AI Glossary
The complete dictionary of Artificial Intelligence
Low-rank matrices
Mathematical representation where a matrix is expressed as the product of two smaller matrices with reduced rank. This decomposition reduces the number of required parameters while capturing the essential information of transformations.
Memory efficiency
Optimization of RAM and VRAM usage during AI model training and inference. Techniques like LoRA drastically reduce memory consumption by limiting the modified parameters.
Trainable parameters
Subset of neural network weights that are actually modified during the learning process. In LoRA, only a small percentage (typically 0.1-1%) of total parameters are trainable.
Rank decomposition
Algebraic technique factoring a weight matrix W into W + BA where B and A are low-rank matrices. This decomposition forms the mathematical foundation of LoRA adaptation.
Efficient fine-tuning
Paradigm of adapting pre-trained models aiming to minimize computational and memory resources required. Methods like LoRA, Adapters or Prefix-tuning allow model specialization without modifying all their parameters.

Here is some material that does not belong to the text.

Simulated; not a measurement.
{"formula": "Na3CaB5O10", "space_group": "P-1", "property": "electric field gradients and quadrupole couplings", "method": {"name": "r²SCAN", "program": "dft", "known_error": "In our tests on 74 crystals, 83 quadrupole couplings of various elements lay typically 10% from the measured ones, and within 25% four times in five, though small ones can be far off."}, "notes": ["The gradients are for atoms at rest. Vzz is the tensor's principal value of largest size. A coupling is the size of eQVzz/h, for the isotope's tabulated quadrupole moment Q (Stone, IAEA, INDC(NDS)-0833, 2021). A site's number counts its element's sites in the structure's order.", "The remaining notes are on the crystal's structure and ground state.", "The gap in r²SCAN is typically 20 to 30% too narrow, by our tests."], "caution": "Some of these results are doubtful; see the notes after them.", "values": {"sites": {"Na1": {"Vzz_1e21_V_per_m2": -0.65, "asymmetry": 0.75, "isotope": "23Na", "quadrupole_coupling_size_MHz": 1.63, "highest_NQR_line_MHz": 0.887}, "Na2": {"Vzz_1e21_V_per_m2": 1.65, "asymmetry": 0.8, "isotope": "23Na", "quadrupole_coupling_size_MHz": 4.15, "highest_NQR_line_MHz": 2.29}, "Na3": {"Vzz_1e21_V_per_m2": 1.02, "asymmetry": 0.55, "isotope": "23Na", "quadrupole_coupling_size_MHz": 2.55, "highest_NQR_line_MHz": 1.34}, "Ca": {"Vzz_1e21_V_per_m2": 2.57, "asymmetry": 0.84, "isotope": "43Ca", "quadrupole_coupling_size_MHz": 2.54, "highest_NQR_line_MHz": 0.502}, "B1": {"Vzz_1e21_V_per_m2": 2.49, "asymmetry": 0.71, "Vzz_axis": "at 90° to its shortest bond (to O)", "isotope": "11B", "quadrupole_coupling_size_MHz": 2.45, "highest_NQR_line_MHz": 1.32}, "B2": {"Vzz_1e21_V_per_m2": 2.54, "asymmetry": 0.55, "Vzz_axis": "at 90° to its shortest bond (to O)", "isotope": "11B", "quadrupole_coupling_size_MHz": 2.49, "highest_NQR_line_MHz": 1.31}, "B3": {"Vzz_1e21_V_per_m2": 2.54, "asymmetry": 0.59, "Vzz_axis": "at 89° to its shortest bond (to O)", "isotope": "11B", "quadrupole_coupling_size_MHz": 2.5, "highest_NQR_line_MHz": 1.32}, "B4": {"Vzz_1e21_V_per_m2": 2.59, "asymmetry": 0.49, "Vzz_axis": "at 89° to its shortest bond (to O)", "isotope": "11B", "quadrupole_coupling_size_MHz": 2.54, "highest_NQR_line_MHz": 1.32}, "B5": {"Vzz_1e21_V_per_m2": 0.33, "asymmetry": 0.93, "Vzz_axis": "at 82° to its shortest bond (to O)", "isotope": "11B", "quadrupole_coupling_size_MHz": 0.32, "highest_NQR_line_MHz": 0.182}, "O1": {"Vzz_1e21_V_per_m2": -6.26, "asymmetry": 0.42, "isotope": "17O", "quadrupole_coupling_size_MHz": 3.88, "highest_NQR_line_MHz": 1.13}, "O2": {"Vzz_1e21_V_per_m2": 7.83, "asymmetry": 0.41, "isotope": "17O", "quadrupole_coupling_size_MHz": 4.85, "highest_NQR_line_MHz": 1.41}, "O3": {"Vzz_1e21_V_per_m2": -7.23, "asymmetry": 0.14, "isotope": "17O", "quadrupole_coupling_size_MHz": 4.47, "highest_NQR_line_MHz": 1.34}, "O4": {"Vzz_1e21_V_per_m2": -6.64, "asymmetry": 0.21, "isotope": "17O", "quadrupole_coupling_size_MHz": 4.11, "highest_NQR_line_MHz": 1.22}, "O5": {"Vzz_1e21_V_per_m2": 7.95, "asymmetry": 0.39, "isotope": "17O", "quadrupole_coupling_size_MHz": 4.92, "highest_NQR_line_MHz": 1.43}, "O6": {"Vzz_1e21_V_per_m2": 8.11, "asymmetry": 0.54, "isotope": "17O", "quadrupole_coupling_size_MHz": 5.02, "highest_NQR_line_MHz": 1.43}, "O7": {"Vzz_1e21_V_per_m2": -6.06, "asymmetry": 0.42, "isotope": "17O", "quadrupole_coupling_size_MHz": 3.75, "highest_NQR_line_MHz": 1.09}, "O8": {"Vzz_1e21_V_per_m2": 8.32, "asymmetry": 0.13, "isotope": "17O", "quadrupole_coupling_size_MHz": 5.15, "highest_NQR_line_MHz": 1.54}, "O9": {"Vzz_1e21_V_per_m2": 8.19, "asymmetry": 0.05, "isotope": "17O", "quadrupole_coupling_size_MHz": 5.07, "highest_NQR_line_MHz": 1.52}, "O10": {"Vzz_1e21_V_per_m2": 7.45, "asymmetry": 0.43, "isotope": "17O", "quadrupole_coupling_size_MHz": 4.61, "highest_NQR_line_MHz": 1.34}}}, "structure": {"cell": {"a": 7.297, "b": 7.541, "c": 9.712, "alpha": 69.72, "beta": 80.8, "gamma": 61.25}, "sites": [["Na", "2i", 0.0283, 0.2349, 0.2498], ["Na", "2i", 0.2887, 0.7216, 0.4496], ["Na", "2i", 0.4518, 0.7069, 0.8261], ["Ca", "2i", 0.0384, 0.749, 0.1165], ["B", "2i", 0.2165, 0.0579, 0.6003], ["B", "2i", 0.2648, 0.3677, 0.4395], ["B", "2i", 0.3161, 0.3887, 0.913], ["B", "2i", 0.3465, 0.8947, 0.1288], ["B", "2i", 0.3473, 0.2354, 0.7102], ["O", "2i", 0.1419, 0.0069, 0.0994], ["O", "2i", 0.2013, 0.2108, 0.4616], ["O", "2i", 0.1995, 0.8853, 0.6189], ["O", "2i", 0.2176, 0.5439, 0.9721], ["O", "2i", 0.2255, 0.3697, 0.8068], ["O", "2i", 0.2511, 0.0997, 0.7217], ["O", "2i", 0.259, 0.505, 0.3075], ["O", "2i", 0.3388, 0.3742, 0.5602], ["O", "2i", 0.4322, 0.8969, 0.244], ["O", "2i", 0.4756, 0.7599, 0.0467]], "relaxed_in": "r²SCAN", "starting_structure": "a calculated one from the Materials Project"}, "ground_state": {"method": "r²SCAN", "program": "dft", "energy_above_hull_meV_per_atom": 3, "magnetic_order": "none"}, "notes_on_the_results": {"notes": ["By Löwdin's projections, B2's p orbital along the axis of Vzz holds 0.55 electrons, and the two across it 0.63 each on average; B3's p orbital along the axis of Vzz holds 0.56 electrons, and the two across it 0.63 each on average; B4's p orbital along the axis of Vzz holds 0.55 electrons, and the two across it 0.63 each on average. These counts move charge from anions to cations, so they compare only between sites with like neighbours, and to about 0.03 electron. In our tests an imbalance of under 0.2 electron followed the gradient poorly.", "Where the asymmetry is near 1, Vzz's sign and axis say little."]}, "run_times": {"this_property": ["r²SCAN single point with electric field gradients (38 atoms, 100 k-points): 21 s on 16 vCPUs (AMD EPYC).", "r²SCAN single point (38 atoms, 100 k-points): 27 s on 16 vCPUs (AMD EPYC).", "Together these used 13 vCPU-minutes."]}}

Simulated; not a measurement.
{"formula": "C3H3InO6", "space_group": "P6_3", "property": "point defect", "of": {"defect": "Cl on O's site", "site": ["O", "6c", 0.0196, 0.5775, 0.7601]}, "method": {"name": "HSE06 supercell at one k-point, with the atoms held where r²SCAN+rVV10 left them after a search in PBEsol, and corrected for its size", "program": "VASP 6.6.1, with our DFT code for the band gap and the permittivities, and pydefect 0.10.1 for the correction"}, "notes": ["Only the nearest neighbours are listed, so longer bonds may be left out.", "The remaining notes are on the crystal's structure and ground state.", "The gap in r²SCAN+rVV10 is typically 20 to 30% too narrow, by our tests."], "caution": "Some of these results are doubtful; see the notes after them.", "values": {"host_band_gap_eV": 6.8, "stable_charges": [1, -1], "further_charges_may_be_stable": true, "transition_levels": [{"charges": "+1/-1", "above_valence_band_eV": 3.89, "below_conduction_band_eV": 2.91}]}, "structure": {"cell": {"a": 12.521, "c": 6.734}, "sites": [["In", "6c", 0.0199, 0.3458, 0], ["H", "6c", -0.0148, 0.1419, 0.6744], ["H", "6c", 0.2039, 0.6971, 0.788], ["H", "6c", 0.2197, 0.5382, 0.268], ["C", "6c", 0.0802, 0.2182, 0.6601], ["C", "6c", 0.1251, 0.6066, 0.8239], ["C", "6c", 0.2243, 0.7639, 0.2827], ["O", "6c", 0.0196, 0.5775, 0.7601], ["O", "6c", 0.0477, 0.8485, 0.5531], ["O", "6c", 0.1124, 0.3187, 0.7478], ["O", "6c", 0.1469, 0.5374, 0.9313], ["O", "6c", 0.1555, 0.6815, 0.4043], ["O", "6c", 0.1736, 0.3647, 0.1812]], "relaxed_in": "r²SCAN+rVV10", "starting_structure": "a measured one from the Crystallography Open Database"}, "ground_state": {"method": "r²SCAN+rVV10", "program": "our DFT code", "energy_above_hull_meV_per_atom": 130, "magnetic_order": "none"}, "notes_on_the_results": {"notes": ["Charges from +1 to −1 were calculated, in a supercell of 156 atoms whose images lie 12.5 Å apart. There, at one mean-value k-point, away from Γ, VASP relaxed 13 defect structures with PBEsol, and then, with r²SCAN+rVV10, the best at each charge that the defect held. A relaxation stops, often at its first step in the second functional, once it is predicted to gain under 4 meV more in the first or 8 meV in the second, and that gain is counted. One that runs out of steps may have up to 50 meV left. The size correction (after Kumagai and Oba) uses a static permittivity of 4.6 to 5.0 by axis. Of three sites it is on the one that is lowest at a charge of +1, by 0.14 and 0.35 eV in PBEsol. Its other charges were started only there, and on another site its levels may differ. Of the six sites that O has, only three were calculated.", "VASP then ran HSE06 on three of the defect's structures and on the perfect cell, with the atoms held. Those are the states that were stable in r²SCAN or might become so, and the hybrid hasn't tested any other charge. The valence-band top is the perfect cell's highest level, moved by r²SCAN's step from its k-point to the true top, and the gap of 6.8 eV is HSE06's by our DFT code.", "As the Fermi level rises through the gap, the defect's charge goes from +1 to −1. (+1/−1) lies 3.89 eV above the valence-band top and 2.91 eV below the conduction-band bottom. It takes more than one electron at once, but there the charge 0 lies 0.05 eV higher, so near that a negative U isn't shown.", "Counting from the valence-band top, the study from r²SCAN+rVV10's energies, in the same gap, has (+1/0) at 3.74 eV; (0/−1) at 3.78 eV.", "At a charge of +1, it has 1 C at 1.73 Å, where O had 1 C at 1.26 Å, and lies 1.1 Å off the site. At a charge of −1, it has 1 C at 1.96 Å and 1 H at 2.37 Å, where O had 1 C at 1.26 Å and 1 H at 2.04 Å, and lies 1.8 Å off the site, and one O atom has moved 0.9 Å towards the defect's site.", "HSE06 often makes so wide a gap too narrow, by a few tenths of an eV or, in the widest, by over 2 eV, so levels may lie further from one edge or both than is given, and one just inside the true gap may be missed."], "on_the_method": {"known_error": "Twenty donors' levels were 0.13 eV from measured ones on average, but the eight deeper than 0.1 eV were 0.3 off and the worst 1.2."}}, "run_times": {"this_property": ["Our DFT code, r²SCAN single point, 2 runs (78 atoms): 17 s (16 k-points) and 25 s (54 k-points) on 16 vCPUs.", "Our DFT code, r²SCAN single point with band energies, 3 runs (78 atoms): from 13 s (16 k-points, bands at 3 k-points) to 29 s (16 k-points, bands at 28 k-points) on 16 vCPUs (AMD EPYC), summing to 61 s.", "Our DFT code, HSE06 single point (78 atoms, 12 k-points): 3.9 min on 32 vCPUs (Intel Xeon).", "Our DFT code, r²SCAN DFPT Γ-point phonons, permittivity and Born charges with their ground state (78 atoms, 16 k-points, further k-points of its own for the field's response): 7.1 min on 16 vCPUs (AMD EPYC).", "pydefect, finite-size charge corrections, 14 runs: 2 to 4 s each on 4 vCPUs, summing to 36 s.", "Its runs, timed or not, include those on the perfect crystal, and the semilocal search for the defect's structures."]}}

PEFT (Parameter-Efficient Fine-Tuning)
Category of model adaptation techniques aiming to modify a minimum of parameters during fine-tuning. LoRA is one of the most popular PEFT approaches along with Adapters, Prefix-tuning and soft prompts.
Alpha scaling factor
Crucial hyperparameter in LoRA controlling the amplitude of adaptation applied to original weights. This scaling factor adjusts the relative influence of low-rank matrices compared to pre-trained weights.
Multi-LoRA
Architecture allowing simultaneous application of multiple specialized LoRA adaptations to the same base model. This approach facilitates rapid switching between different tasks or domains of expertise without full model reloading.
Zero-shot adaptation
Ability of a model adapted with LoRA to generalize to tasks or domains not seen during adaptation training. This property emerges from preserving the base model's general knowledge while adding targeted specializations.
LoRA rank hyperparameter
Parameter determining the dimension of the low-rank matrices in LoRA decomposition, controlling the trade-off between expressiveness and efficiency. Typical ranks range from 4 to 64 depending on the complexity of the adaptation task.
Weight merging
Process of integrating LoRA adaptations into the base model weights to eliminate computational overhead during inference. This merging allows recovering a standard model with the same performance as the adapted version.